We transfer to Jodhpur for one night at Inn Seasons, where we stayed in a large art deco styled suite. We had dinner at the Art Deco Umaid Bhawan which was built in the 1930’s by the Maharaja of Jaipur and after a quick flirtation with Aman Resorts has recently been taken over by the Taj group. It’s definitely somewhere to see but we found it rathen monumental and somewhat ominous. The Jodhpur Fort is very beautiful and certainly worth visiting it is very well organized and they have an audio tour that I particularly enjoyed.

From Jodhpur we traveled on to Jaipur which was one of the most touristy destination we visited. I would cheerfully have missed Jaipur which I found very aggressive, very crowded and very polluted. Jaipur could not offer the same interest for us as the small rural properties we had enjoyed earlier on our trip. We stayed at Jasvilas which was a suburban oasis and I highly recommend it’s a friendly family run hotel and they gave me lots of advice on the itinerary. We enjoyed shopping for cottons (bed linens, tablecloths and napkins etc) at Soma and Anoki but in general we we very happy to leave town after two nights…the city center attractions were not nearly as interesting as elsewhere and the sheer number of aggressive touts made for a dreadful experience. 

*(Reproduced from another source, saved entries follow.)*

F 0.145 0.695 0.196
F 0.720 0.263 0.562
F 0.051 0.442 0.474
F 0.745 0.449 0.976
F 0.649 0.184 0.292
F 0.877 0.695 0.666
Cd has 6 O/F at 2.16–2.48 Å; Bi has 3 to 6 O/F at 2.02–2.54 Å (uncounted ones from 2.45); Pb has 6 O at 2.11–2.28 Å; O–O contacts of 1.21 Å.
Volume 14.96 Å³/atom. Energy +13.0 meV/atom.

S24, with 36 atoms in the cell that was calculated:
P1; a 5.614, b 7.902, c 12.656, α 89.2, β 78.7, γ 86.7
Cd 0.459 0.281 0.811
Cd 0.493 0.095 0.546
Cd 0.023 0.245 0.399
Cd 0.266 0.234 0.089
Cd 0.629 0.008 0.239
Bi 0.878 0.480 0.951
Bi 0.390 0.758 0.802
Bi 0.022 0.467 0.664
Bi 0.969 0.833 0.426
Bi 0.941 0.036 0.666
Bi 0.212 0.801 0.102
Pb 0.838 0.056 0.970
O 0.158 0.835 0.693
O 0.751 0.469 0.799
O 0.102 0.841 0.940
O 0.719 0.883 0.603
O 0.109 0.246 0.929
O 0.763 0.056 0.390
O 0.715 0.043 0.820
O 0.623 0.290 0.994
O 0.565 0.512 0.220
O 0.153 0.033 0.499
O 0.481 0.664 0.471
O 0.977 0.037 0.119
O 0.662 0.439 0.285
O 0.201 0.218 0.683
O 0.508 0.968 0.075
O 0.236 0.526 0.788
O 0.751 0.251 0.623
O 0.525 0.544 0.526
F 0.074 0.478 0.114
F 0.840 0.768 0.271
F 0.479 0.645 0.969
F 0.323 0.214 0.261
F 0.288 0.867 0.293
F 0.061 0.490 0.442
Cd has 4 to 7 O/F at 2.05–2.66 Å; Bi has 3 to 6 O/F at 2.01–2.42 Å (uncounted ones from 2.42); Pb has 6 O at 2.14–2.20 Å; O–O contacts of 1.20–1.21 Å.
Volume 15.27 Å³/atom. Energy +13.1 meV/atom.

S153, with 36 atoms in the cell that was calculated:
P1; a 5.558, b 7.996, c 12.674, α 90.1, β 102.2, γ 90.9
Cd 0.762 0.266 0.192
Cd 0.964 0.082 0.464
Cd 0.594 0.238 0.631
Cd 0.700 0.224 0.907
Cd 0.128 0.039 0.765
Bi 0.183 0.482 0.070
Bi 0.820 0.751 0.218
Bi 0.340 0.440 0.349
Bi 0.591 0.827 0.599
Bi 0.406 0.025 0.343
Bi 0.650 0.811 0.888
Pb 0.206 0.996 0.046
O 0.169 0.827 0.311
O 0.994 0.511 0.206
O 0.941 0.826 0.078
O 0.704 0.881 0.393
O 0.844 0.032 0.616
O 0.453 0.904 0.733
O 0.488 0.044 0.185
O 0.467 0.452 0.204
O 0.244 0.555 0.731
O 0.357 0.038 0.508
O 0.956 0.567 0.495
O 0.925 0.993 0.895
O 0.247 0.551 0.826
O 0.123 0.208 0.321
O 0.440 0.015 0.936
O 0.023 0.227 0.066
O 0.628 0.244 0.376
O 0.988 0.435 0.541
F 0.391 0.250 0.759
F 0.886 0.296 0.779
F 0.866 0.742 0.744
F 0.492 0.465 0.552
F 0.531 0.374 0.014
F 0.417 0.740 0.057
Cd has 5 to 7 O/F at 2.10–2.60 Å; Bi has 3 to 6 O/F at 2.02–2.42 Å (uncounted ones from 2.44); Pb has 6 O/F at 2.09–2.36 Å; O–O contacts of 1.20–1.21 Å.
Volume 15.29 Å³/atom. Energy +21.7 meV/atom.
By those neighbours, the Cd polyhedra share corners and edges with one another and form sheets; the Bi polyhedra share corners and edges with one another and form chains; no two Pb share an anion. All the bonds between cations and anions together form isolated groups and a three-dimensional network.

S153, at +21.7 meV/atom, seen along a (left) and along b (right), with its conventional cell outlined. Polyhedra are drawn round Cd, Bi and Pb where four to nine neighbours enclose it.

S196, with 36 atoms in the cell that was calculated:
P1; a 5.548, b 7.901, c 12.930, α 91.3, β 101.7, γ 90.2
Cd 0.404 0.731 0.199
Cd 0.486 0.900 0.476
Cd 0.097 0.771 0.661
Cd 0.226 0.763 0.923
Cd 0.643 0.915 0.772
Bi 0.868 0.520 0.074
Bi 0.393 0.243 0.206
Bi 0.989 0.564 0.350
Bi 0.018 0.154 0.599
Bi 0.898 0.982 0.335
Bi 0.324 0.210 0.922
Pb 0.833 0.014 0.067
O 0.054 0.126 0.235
O 0.186 0.485 0.206
O 0.157 0.170 0.053
O 0.656 0.125 0.396
O 0.786 0.951 0.618
O 0.289 0.029 0.697
O 0.630 0.961 0.191
O 0.715 0.538 0.215
O 0.741 0.360 0.821
O 0.154 0.052 0.473
O 0.637 0.471 0.513
O 0.646 0.383 0.730
O 0.160 0.791 0.318
O 0.536 0.979 0.930
O 0.041 0.793 0.068
O 0.739 0.762 0.385
O 0.632 0.254 0.055
O 0.463 0.376 0.508
F 0.400 0.688 0.785
F 0.907 0.696 0.785
F 0.266 0.688 0.535
F 0.196 0.489 0.962
F 0.549 0.703 0.044
F 0.002 0.010 0.871
Cd has 5 to 7 O/F at 2.12–2.57 Å; Bi has 3 to 6 O/F at 2.02–2.61 Å (uncounted ones from 2.56); Pb has 6 O at 2.10–2.41 Å; O–O contacts of 1.21 Å.
Volume 15.41 Å³/atom. Energy +23.9 meV/atom.
By those neighbours, the Cd polyhedra share corners and edges with one another and form sheets; the Bi polyhedra share corners and edges with one another and form sheets; no two Pb share an anion. All the bonds between cations and anions together form isolated groups and a three-dimensional network.

S196, at +23.9 meV/atom, seen along a (left) and along b (right), with its conventional cell outlined. Polyhedra are drawn round Cd, Bi and Pb where four to nine neighbours enclose it.

The lowest state's formation energy from the elements is -1.271 eV per atom. It lies at +52.6 meV/atom against the lowest mixture of the competing phases that were tried. At 0 K in this potential, Cd5Bi6PbO18F6 is unstable against decomposition into CdF2, Cd4Bi2O9, BiOF, Cd2PbO4 and O2. In this potential, at 100 K Cd5Bi6PbO18F6 is unstable, and would split into BiOF, Cd2PbO4, Cd4Bi2O9, CdF2 and O2 gas; at 200, 300, 450, 600 and 750 K it is unstable, and would split into BiOF, Cd2PbO4, CdO and O2 gas; at 900 K it is unstable, and would split into BiOF, BiPbO2F, CdO and O2 gas.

No wonder so many people visit India and have such a dreadful time…my advice is to miss Jaipur, or stay in a “destination“ hotel out of town.

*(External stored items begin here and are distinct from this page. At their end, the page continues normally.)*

|  | Enthalpy (meV/atom) | V (Å³/atom) |
| --- | --- | --- |
| Crystal | 519.5 ± 5.5 | 34.736 ± 0.262 |
| Melt | 618.8 ± 14.7 | 35.527 ± 0.316 |

So the heat of melting at that temperature is 618.8 − 519.5 = 99 ± 16 meV per atom, and the volume changes by 35.527/34.736 − 1 = 2%. A melt that is thick at that temperature may not have had time to settle, which those errors leave out.

A surface takes away the barrier to melting, so such a melt was stacked on a slab of the crystal 43.5 Å thick, cut across the c axis where that leaves the least dipole. That gave 720 atoms, 66.8 Å long, with two interfaces of 391 Å². Copies settled for 4 ps at each temperature and then ran for 40 ps at zero pressure. Melting takes up heat and freezing gives it out, so the enthalpy shows which side grows. The table has it in meV per atom, from the mean of each run's first three values.

| Time (ps) | 1400 K | 1580 K | 1750 K | 1930 K | 2110 K | 2280 K |
| --- | --- | --- | --- | --- | --- | --- |
| 1 | -1.8 | 10.7 | -7.1 | 6.6 | -13.2 | -13.5 |
| 3 | 8.1 | -11.6 | -1.0 | -13.9 | 5.9 | 6.4 |
| 5 | -6.3 | 0.8 | 8.0 | 7.4 | 7.3 | 7.1 |
| 7 | -12.2 | -9.4 | 15.9 | 7.4 | 12.5 | 30.5 |
| 9 | -9.3 | -2.4 | -3.3 | 10.2 | -10.1 | 38.4 |
| 11 | -17.5 | -4.9 | 1.0 | 4.0 | -3.8 | 48.6 |
| 13 | -7.1 | -5.8 | -7.0 | -11.7 | 9.9 | 56.3 |
| 15 | -5.7 | -4.8 | -3.9 | -10.1 | 13.0 | 20.4 |
| 17 | -3.5 | -7.1 | -0.6 | -13.4 | 5.1 | 58.5 |
| 19 | -7.2 | -7.2 | -8.5 | -5.9 | 1.2 | 58.7 |
| 21 | -7.8 | -17.5 | -9.2 | -5.6 | 15.1 | 61.8 |
| 23 | -18.4 | -7.2 | 5.3 | -14.0 | 0.4 | 76.1 |
| 25 | -15.3 | -13.1 | 6.0 | -10.1 | 3.4 | 65.9 |
| 27 | -15.3 | -19.0 | -2.1 | -8.8 | 1.6 | 58.5 |
| 29 | -9.0 | -0.6 | -4.6 | -11.2 | 7.1 | 53.5 |
| 31 | -11.3 | -14.5 | -8.4 | -19.6 | 5.9 | 63.4 |
| 33 | -10.5 | -18.6 | 6.8 | -10.0 | -9.1 | 59.8 |
| 35 | -11.7 | -12.4 | 8.1 | 3.2 | 11.4 | 64.2 |
| 37 | -17.9 | -9.6 | -9.7 | 4.7 | -0.2 | 67.2 |
| 39 | -20.9 | -11.9 | 1.9 | -17.3 | 10.2 | 76.4 |

The mean of the last three values, over the heat of melting of 99 meV per atom, is the run's rise, which is about the share of the box that melted between those times. It misses what melted sooner, so it can be small in a hot run whose slab has gone. Its error is from the scatter between successive values, taken 1.6 times since they are correlated. The table also gives the share of each element's atoms in the slab that ended within 1.5 Å of where they began, and the share of the melt's atoms within 0.7 Å of the crystal's lattice, carried on beyond its faces, at the start and at the end. A run melts if its rise is over 6% and over twice its error. If instead no element kept 30% of its places, its slab counts as gone, by melting while it settled, provided that a colder run melted. Otherwise it has only left its places, as sliding would do too. It grows if half the melt ends on the lattice, or if the enthalpy fell by 6% and the share on the lattice rose by 10 points, since a cold melt also gives out heat by relaxing.

| T (K) | Rise (%) | Si kept (%) | Ti kept (%) | Ba kept (%) | Melt on the lattice (%) | Verdict |
| --- | --- | --- | --- | --- | --- | --- |
| 1400 | -17 ± 6 | 1 | 0 | 2 | 2 to 2 | left its places |
| 1580 | -11 ± 9 | 0 | 0 | 0 | 1 to 1 | left its places |
| 1750 | 0 ± 9 | 67 | 99 | 30 | 2 to 1 | steady |
| 1930 | -3 ± 10 | 0 | 0 | 1 | 0 to 1 | left its places |
| 2110 | 7 ± 11 | 33 | 48 | 10 | 1 to 2 | steady |
| 2280 | 70 ± 14 | 0 | 1 | 0 | 1 to 1 | melts |

The enthalpy of a box of polymorph S13 and its melt against time, at 6 temperatures, from each run's start and as a share of the heat of melting. A rising line is melting, and a falling one is growth or a relaxing melt. A level line is a slab that neither melts nor grows, or one that has already gone.

Beside its own melt it melted from 2280 K, and at 2110 K did not clearly melt in 40 ps. It was never seen to grow, so the melting point may be well below 2280 K, and below runs in which the slab stood. A complex crystal grows far more slowly than it melts, and a slab this thin can melt a little below the bulk. This is melting to a liquid of the same composition, and a real sample may first split into other compounds, which takes longer than any of these runs.

## Runs at fixed temperatures

Independent runs began from the crystal at rest. Each settled for 10 ps and was measured for 20 ps at zero pressure, and then ran for 20 ps in its mean cell with a weak thermostat, so that the vibrations are undisturbed. The temperatures were chosen from the runs above. The enthalpy is measured from the crystal at rest, and errors are from five blocks.

| T set (K) | T found (K) | Enthalpy (meV/atom) | V (Å³/atom) | a (Å) | b (Å) | c (Å) | α (°) | β (°) | γ (°) |
| --- | --- | --- | --- | --- | --- | --- | --- | --- | --- |
| 300 | 292 | 76.6 ± 0.6 | 31.162 ± 0.061 | 7.567 ± 0.003 | 12.804 ± 0.010 | 20.077 ± 0.027 | 74.84 ± 0.45 | 84.98 ± 0.12 | 89.61 ± 0.05 |
| 675 | 677 | 180.8 ± 2.0 | 31.718 ± 0.080 | 7.567 ± 0.007 | 12.880 ± 0.025 | 20.211 ± 0.029 | 75.81 ± 0.38 | 85.50 ± 0.31 | 89.81 ± 0.11 |
| 1050 | 1058 | 299.5 ± 3.3 | 33.503 ± 0.303 | 7.505 ± 0.022 | 12.961 ± 0.027 | 21.442 ± 0.225 | 75.98 ± 0.66 | 83.87 ± 0.19 | 90.04 ± 0.12 |
| 1400 | 1366 | 393.5 ± 1.5 | 34.312 ± 0.060 | 7.528 ± 0.022 | 12.999 ± 0.020 | 21.703 ± 0.064 | 75.89 ± 0.42 | 89.72 ± 0.50 | 89.98 ± 0.22 |
| 1775 | 1772 | 528.6 ± 10.3 | 35.460 ± 0.390 | 7.540 ± 0.017 | 13.092 ± 0.038 | 21.897 ± 0.292 | 82.73 ± 0.61 | 83.22 ± 0.26 | 90.03 ± 0.18 |

A run that is still changing shows a drift. These are successive tenths of each measured stretch, as the enthalpy in meV per atom and V in Å³ per atom.

| Tenth | 300 K | 675 K | 1050 K | 1400 K | 1775 K |
| --- | --- | --- | --- | --- | --- |
| 1 | 78.5, 31.022 | 180.3, 31.683 | 291.3, 32.807 | 400.2, 34.262 | 516.5, 34.192 |
| 2 | 77.4, 31.062 | 176.7, 31.526 | 293.2, 32.899 | 391.2, 34.324 | 502.3, 34.281 |
| 3 | 75.8, 30.958 | 187.4, 32.005 | 299.5, 32.989 | 399.0, 34.425 | 515.9, 35.036 |
| 4 | 74.9, 31.086 | 185.0, 31.892 | 301.3, 33.036 | 382.7, 34.298 | 521.1, 35.434 |
| 5 | 74.9, 31.159 | 183.6, 31.899 | 288.4, 33.326 | 389.3, 34.088 | 493.8, 35.052 |
| 6 | 76.2, 31.254 | 184.4, 31.842 | 295.7, 33.416 | 391.0, 34.941 | 522.3, 35.449 |
| 7 | 72.7, 31.190 | 172.4, 31.517 | 303.0, 33.378 | 389.8, 34.235 | 540.8, 35.773 |
| 8 | 79.2, 31.166 | 177.8, 31.608 | 304.3, 34.070 | 396.4, 34.115 | 563.4, 36.404 |
| 9 | 79.4, 31.358 | 176.5, 31.675 | 309.9, 34.905 | 402.8, 34.098 | 547.3, 36.366 |
| 10 | 76.6, 31.362 | 183.8, 31.529 | 308.9, 34.205 | 393.0, 34.329 | 562.3, 36.612 |

In polymorph S13 the volume had not settled at fixed temperature: over the 20 ps in which it was averaged, it drifted by +6.0% at 1050 K and +7.6% at 1775 K. So those runs' volumes and enthalpies aren't equilibrium values, which the ± doesn't cover. The crystal's shorter run for comparison with its melt may be unsettled too, which the ± of the changes in enthalpy and volume on melting don't cover.

Straight lines were put through the runs at 300 and 675 K. They take the two coldest runs, and further ones for as long as the framework stands, no element diffuses and the relaxed frame stays within 3 meV per atom of the coldest's (below). A line's slope is Σ (T − T̄) y / Σ (T − T̄)², where T is the temperature found and Σ (T − T̄)² = 74112 K². With y = ln V, the volume's expansion is 3.403/74112 = 46 ± 8 × 10⁻⁶/K. The same for a, b and c gives 0 ± 3, 15 ± 5 and 17 ± 5 × 10⁻⁶/K. With y the enthalpy in meV, the heat capacity is 20065/74112 = 0.2707 meV/K per atom, or 3.14 ± 0.06 k. The errors are from the blocks' errors, or from the points' scatter about the line where that is larger. These are means over that range with classical nuclei, and a classical harmonic crystal has exactly 3 k.

## Whether it survives

The last frame of each run was relaxed at 0 K, cell and all. A crystal that only vibrated returns to its starting energy, one that gathered defects ends above it, and an end below it is a lower structure or distortion that this box can hold. The framework counts as standing if the order's mean over the atoms is over 0.2 and some element's is over 0.3.

| T (K) | Si order | Ti order | Ba order | Mean order | Relaxed energy (meV/atom) | Relaxed V (Å³/atom) | Atoms off their sites |
| --- | --- | --- | --- | --- | --- | --- | --- |
| 300 | 0.98 | 0.98 | 0.94 | 0.96 | 0.0 | 30.925 | 0 |
| 675 | 0.94 | 0.95 | 0.82 | 0.89 | 0.0 | 30.926 | 0 |
| 1050 | 0.75 | 0.88 | 0.30 | 0.61 | 12.2 | 32.012 | 19 Si, 59 Ba |
| 1400 | 0.75 | 0.88 | 0.27 | 0.60 | 12.4 | 31.766 | 21 Si, 63 Ba |
| 1775 | 0.67 | 0.79 | 0.17 | 0.50 | 14.2 | 31.657 | 22 Si, 64 Ba |

The framework stood for 50 ps at 300, 675, 1050, 1400 and 1775 K. Relaxed at 0 K, the last frame from 300 and 675 K returned to the starting structure. That from 1775 K ended 14.2 meV per atom above the starting structure, with 86 atoms more than 0.7 Å from any starting site of their element, and 1050 and 1400 K gave a higher state too. Si diffused through the standing framework at 1050, 1400 and 1775 K, with D = 1.7 × 10⁻⁵ cm²/s at 1775 K. Ba diffused through the standing framework at 1050, 1400 and 1775 K, with D = 5.0 × 10⁻⁵ cm²/s at 1775 K.



## Thermal motion

The atoms' paths were followed over the last 40 ps of each run.

The mean squared displacement of Si, in Å²:

| Time (ps) | 300 K | 675 K | 1050 K | 1400 K | 1775 K |
| --- | --- | --- | --- | --- | --- |
| 0.05 | 0.040 | 0.093 | 0.149 | 0.198 | 0.277 |
| 0.10 | 0.055 | 0.131 | 0.229 | 0.311 | 0.478 |
| 0.15 | 0.064 | 0.152 | 0.271 | 0.372 | 0.600 |
| 0.26 | 0.067 | 0.160 | 0.307 | 0.437 | 0.743 |
| 0.46 | 0.083 | 0.193 | 0.393 | 0.590 | 1.067 |
| 0.77 | 0.088 | 0.209 | 0.481 | 0.775 | 1.480 |
| 1.33 | 0.082 | 0.210 | 0.609 | 1.054 | 2.181 |
| 2.29 | 0.079 | 0.204 | 0.787 | 1.460 | 3.175 |
| 3.98 | 0.083 | 0.205 | 1.095 | 2.194 | 4.943 |
| 6.02 | 0.085 | 0.198 | 1.516 | 3.212 | 6.900 |
| 8.01 | 0.082 | 0.209 | 1.925 | 4.034 | 8.874 |
| 10.00 | 0.081 | 0.213 | 2.304 | 4.764 | 11.164 |
| 11.98 | 0.086 | 0.204 | 2.620 | 5.383 | 13.140 |
| 13.97 | 0.081 | 0.204 | 3.035 | 5.979 | 15.318 |
| 16.01 | 0.085 | 0.217 | 3.535 | 6.721 | 17.268 |

The mean squared displacement of Ti, in Å²:

| Time (ps) | 300 K | 675 K | 1050 K | 1400 K | 1775 K |
| --- | --- | --- | --- | --- | --- |
| 0.05 | 0.029 | 0.065 | 0.102 | 0.136 | 0.183 |
| 0.10 | 0.048 | 0.112 | 0.182 | 0.252 | 0.361 |
| 0.15 | 0.042 | 0.098 | 0.167 | 0.238 | 0.366 |
| 0.26 | 0.041 | 0.095 | 0.166 | 0.227 | 0.353 |
| 0.46 | 0.044 | 0.101 | 0.183 | 0.254 | 0.386 |
| 0.77 | 0.045 | 0.099 | 0.186 | 0.261 | 0.399 |
| 1.33 | 0.044 | 0.100 | 0.187 | 0.271 | 0.426 |
| 2.29 | 0.043 | 0.096 | 0.191 | 0.271 | 0.421 |
| 3.98 | 0.045 | 0.099 | 0.198 | 0.286 | 0.419 |
| 6.02 | 0.046 | 0.096 | 0.201 | 0.285 | 0.416 |
| 8.01 | 0.044 | 0.098 | 0.213 | 0.300 | 0.424 |
| 10.00 | 0.043 | 0.099 | 0.224 | 0.310 | 0.429 |
| 11.98 | 0.046 | 0.094 | 0.221 | 0.312 | 0.409 |
| 13.97 | 0.046 | 0.099 | 0.216 | 0.314 | 0.465 |
| 16.01 | 0.046 | 0.099 | 0.221 | 0.329 | 0.421 |

The mean squared displacement of Ba, in Å²:

| Time (ps) | 300 K | 675 K | 1050 K | 1400 K | 1775 K |
| --- | --- | --- | --- | --- | --- |
| 0.05 | 0.014 | 0.031 | 0.051 | 0.065 | 0.089 |
| 0.10 | 0.049 | 0.110 | 0.184 | 0.235 | 0.320 |
| 0.15 | 0.094 | 0.211 | 0.359 | 0.462 | 0.635 |
| 0.26 | 0.163 | 0.378 | 0.687 | 0.902 | 1.278 |
| 0.46 | 0.182 | 0.438 | 0.982 | 1.363 | 2.119 |
| 0.77 | 0.187 | 0.427 | 1.248 | 1.849 | 3.143 |
| 1.33 | 0.187 | 0.432 | 1.662 | 2.688 | 4.983 |
| 2.29 | 0.167 | 0.404 | 2.231 | 4.013 | 8.024 |
| 3.98 | 0.177 | 0.429 | 3.127 | 6.256 | 13.080 |
| 6.02 | 0.183 | 0.398 | 4.287 | 9.033 | 19.071 |
| 8.01 | 0.182 | 0.423 | 5.344 | 11.754 | 25.285 |
| 10.00 | 0.177 | 0.432 | 6.285 | 14.198 | 30.906 |
| 11.98 | 0.171 | 0.418 | 7.206 | 16.646 | 36.860 |
| 13.97 | 0.158 | 0.422 | 8.201 | 18.964 | 43.226 |
| 16.01 | 0.177 | 0.444 | 9.450 | 21.335 | 48.814 |

Further known sources of error: the dynamics' short sampling or drift.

We visited the Amber Fort on route to Shekawati. The Fort was spectacular with interesting interiors and views but again very touristy…it felt the nearer we got to Delhi the larger the number of tourists and the larger the pressure from touts on the tourists.

In Shekawati, we spent two nights at Apani Dhani a modest eco-resort on the edge of Nawalgarh. It was well located to see the painted Havelis of the Shekawati region which we found  fascinating. Wealthy merchants (who later became some of the leading Indian industrialist families) who made fortunes in trade built incredible havelis with decorated courtyards and interiors from the late 18th century onwards. Some of the havelis have fascinating depictions of Europeans and European life including boats, trains and several unflattering portraits of Queen Victoria! In Nawalgarh it was easy to walk around town visiting havelis both museums and private homes. We also went on a fascinating drive out to some of the smaller villages to see several interesting cenotaphs, wells and Havelis.

  For those who have any interest in vernacular architecture I recommend the area though it was tedious to be surrounded by children begging for pens at every turn. 
 One of my favorite photos ever, we look so young!
At the eco-lodge they recommended not giving pens or money to children as this only encourages begging, upsetting the local economy when children return home with what tourists consider “spare change” which easily may equal what their parent earns in a day. 

On our first night at the lodge though there were only six guests they arranged to have a well know local raga singer (who makes local TV and radio appearances) to come to perform for us. It was one of the most interesting cultural exchanges we had in India as we talked to him and listened to him singing and playing his accordian. He came and joined us for dinner and they explained (through the interpreter) the nature of Indian Classical ragas and gave us a large number of examples which helped us understand the points he was making. Everyone loved it. 

From Nawalgarh we took an overnight train to Delhi where we spent a week with friends. We loved Delhi and found it an invigorating city but I think this had a lot to do with staying with people we knew and meeting lots of Delhi academics who had a spin on everything! We missed lots of the usual tourists stops which I look forward to seeing another time…my entire memory of Delhi consist of talking, shopping and eating...it was wonderful!